How CA Support Reads Through CA Service Desk Manager (CA SDM) STDLOGs

Document ID : KB000029476
Last Modified Date : 14/02/2018
Show Technical Document Details

DESCRIPTION:

This TECDOC will describe what CA Support looks at when reviewing the CA SDM STDLOGs to troubleshoot an issue. 

Disclaimer:  This guide provides a general overview of CA SDM log file examination.  It is strongly recommended that if you are experiencing problems with the install, to open a CA Support issue and provide the log materials (NX_ROOT\LOG directory) so that CA Support can further troubleshoot the issue.

SOLUTION:

Whenever a problem arises, a commonly requested item are the CA SDM STDLOGs (NX_ROOT\LOG directory).  CA Support often asks for the entire set of logs.  This is so that CA Support can get an overall view of the install's history, including any prior occurrences of the given problem that may have arisen but went undetected or undiagnosed.

It is also asked that CA Support obtain the logs directly to examine the issue and analyze the logs more thoroughly.  Some of the pitfalls of trying to examine the logs over a remote session would include false-positives or wading through considerable amounts of irrelevant information.  Further, any later examination of the issue by Sustaining Engineering would require the logs be sent in for examination.

While the tools to examine the issue may vary, the most frequently used tool are string and expression searches.  This may take the form of DOS/Windows' findstr command or Unix/Linux/MKS Tools grep command.

Once CA Support receives the logs, the log materials are examined for specific concerns being reported.  Techniques and methods may vary depending on the issue.  The following are some of the more common concerns:

Performance

Depending on what the nature of the performance issue is, one could search for instances of the word "millisecond", which may manifest entries such as:

SERVER1      web:local            2292 SIGNIFICANT  session.c             3888 This request took 1829940 milliseconds to complete. session id:0 login name:User1 htmpl name:detail_cr_ro.htmpl

SERVER1      sqlagt:select2       3128 SIGNIFICANT  sqlclass.c            1049 The following statement took 4623 milliseconds: Clause (SELECT act_log.time_stamp...

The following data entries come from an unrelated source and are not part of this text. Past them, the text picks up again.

Rh 12.028 3.858 4.178
Rh 5.346 6.173 4.178
Rh 8.019 6.173 4.178
Rh 10.692 6.173 4.178
Rh 13.365 6.173 4.178
Rh 6.682 8.488 4.178
Rh 9.356 8.488 4.178
Rh 12.028 8.488 4.178
Rh 14.702 8.488 4.178
Rh 5.347 0.008 6.322
Rh 10.693 0.006 6.333
Rh 1.339 2.307 6.318
Rh 4.017 2.312 6.322
Rh 6.676 2.311 6.322
Rh 9.355 2.307 6.318
Rh 2.681 4.633 6.318
Rh 8.012 4.633 6.318
Rh 10.692 4.63 6.316
Rh 6.688 6.942 6.332
Rh 12.036 6.95 6.318
Rh 14.698 6.942 6.333
Rh 9.35 6.95 6.318
Rh 2.693 0.012 6.354
Rh 8 0.011 6.352
Rh 5.346 4.608 6.351
Rh 1.31 0.77 8.503
Rh 9.384 0.769 8.502
Rh 2.568 3.148 8.527
Rh 8.123 3.147 8.528
Rh 10.692 3.087 8.475
Rh 3.998 5.428 8.503
Rh 6.694 5.427 8.502
Rh 9.356 5.401 8.475
Rh 12.027 5.401 8.476
Rh 10.694 7.595 8.527
Rh 5.348 7.717 8.472
Rh 8.005 7.694 8.503
Rh 13.383 7.692 8.503
Rh 3.939 0.731 8.576
Rh 6.756 0.728 8.575
Rh 5.344 3.172 8.574
W 3.938 2.357 10.392
W 6.752 2.355 10.39
W 10.692 9.177 10.392
W 5.345 1.542 12.223

A slab (Rh64W4, net moment 2.6 μB), relaxed in r2SCAN+rVV10 with the first 32 atoms held:
68
Lattice="10.7147 0 0 5.3573 9.2792 0 0 0 25.1" pbc="T T F"
Rh 1.339 0.774 2
Rh 4.019 0.774 2
Rh 6.696 0.774 2
Rh 9.376 0.774 2
Rh 2.679 3.093 2
Rh 5.357 3.093 2
Rh 8.036 3.093 2
Rh 10.715 3.093 2
Rh 4.019 5.412 2
Rh 6.696 5.412 2
Rh 9.376 5.412 2
Rh 12.054 5.412 2
Rh 5.357 7.732 2
Rh 8.036 7.732 2
Rh 10.715 7.732 2
Rh 13.393 7.732 2
Rh 2.679 1.546 4.187
Rh 5.357 1.546 4.187
Rh 8.036 1.546 4.187
Rh 10.715 1.546 4.187
Rh 4.019 3.866 4.187
Rh 6.696 3.866 4.187
Rh 9.376 3.866 4.187
Rh 12.054 3.866 4.187
Rh 5.357 6.186 4.187
Rh 8.036 6.186 4.187
Rh 10.715 6.186 4.187
Rh 13.393 6.186 4.187
Rh 6.696 8.506 4.187
Rh 9.376 8.506 4.187
Rh 12.054 8.506 4.187
Rh 14.733 8.506 4.187
Rh 5.357 0.004 6.326
Rh 1.343 2.314 6.343
Rh 4.015 2.322 6.318
Rh 6.699 2.322 6.317
Rh 9.372 2.315 6.344
Rh 2.691 4.642 6.343
Rh 5.357 4.646 6.329
Rh 8.024 4.643 6.344
Rh 10.715 4.641 6.348
Rh 4.018 6.952 6.363
Rh 6.697 6.952 6.362
Rh 9.376 6.966 6.354
Rh 12.054 6.966 6.354
Rh 5.358 9.275 6.359
Rh 8.045 9.273 6.353
Rh 13.385 9.273 6.355
Rh 5.359 3.084 8.44
Rh 1.328 0.761 8.516
Rh 3.967 0.757 8.549
Rh 6.748 0.758 8.55
Rh 9.387 0.762 8.517
Rh 10.716 3.088 8.513
Rh 9.389 5.428 8.513
Rh 12.042 5.43 8.513
Rh 5.358 7.737 8.528
Rh 8.028 7.721 8.525
Rh 13.402 7.722 8.524
Rh 2.593 3.123 8.564
Rh 8.124 3.123 8.564
Rh 3.978 5.42 8.617
Rh 6.739 5.422 8.62
Rh 10.715 7.726 8.621
W 6.732 2.447 10.534
W 3.983 2.454 10.538
W 5.357 4.537 10.517
W 5.353 0.355 10.55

SERVER1      bpvirtdb_srvr        5880 SIGNIFICANT  vdbagent.c             504 Select queue is currently backlogged 3012 millisecond.

SERVER1      sqlagt:select2       3128 SIGNIFICANT  sqlclass.c            1230 A FETCH for the following statement took 2040 milliseconds: Clause (SELECT call_req.id...

In the above, there may be multiple instances of any of the above messages.  One can consider such instances to form a pattern.  For example, is the query on the detail_cr_ro.htmpl or the act_log table or call_req table always running slow?  Were any changes made to the given web form?  How large are the given tables?  If there is a specific timeframe specified, is everyone running a report at the same time or even coming in at once?


Database

If there are issues regarding the database, one can examine for entries that contain "sqlclass" or "orclclass".  For instance, one may find:

SERVER1      sqlagt:select3       3984 ERROR        sqlclass.c             996 SQL Execute  failed: [Microsoft OLE DB Provider for SQL Server] [ SQL Code=11 SQL State=08S01] [DBNETLIB][ConnectionWrite (send()).]

SERVER1      sqlagt:select0       3640 ERROR        sqlclass.c             470 Failed to logon to SQL Server (DBSERVER\INSTANCE) Reason: [Microsoft OLE DB Provider for SQL Server] [ SQL Code=17 SQL State=08001] [DBNETLIB][ConnectionOpen (Connect()).]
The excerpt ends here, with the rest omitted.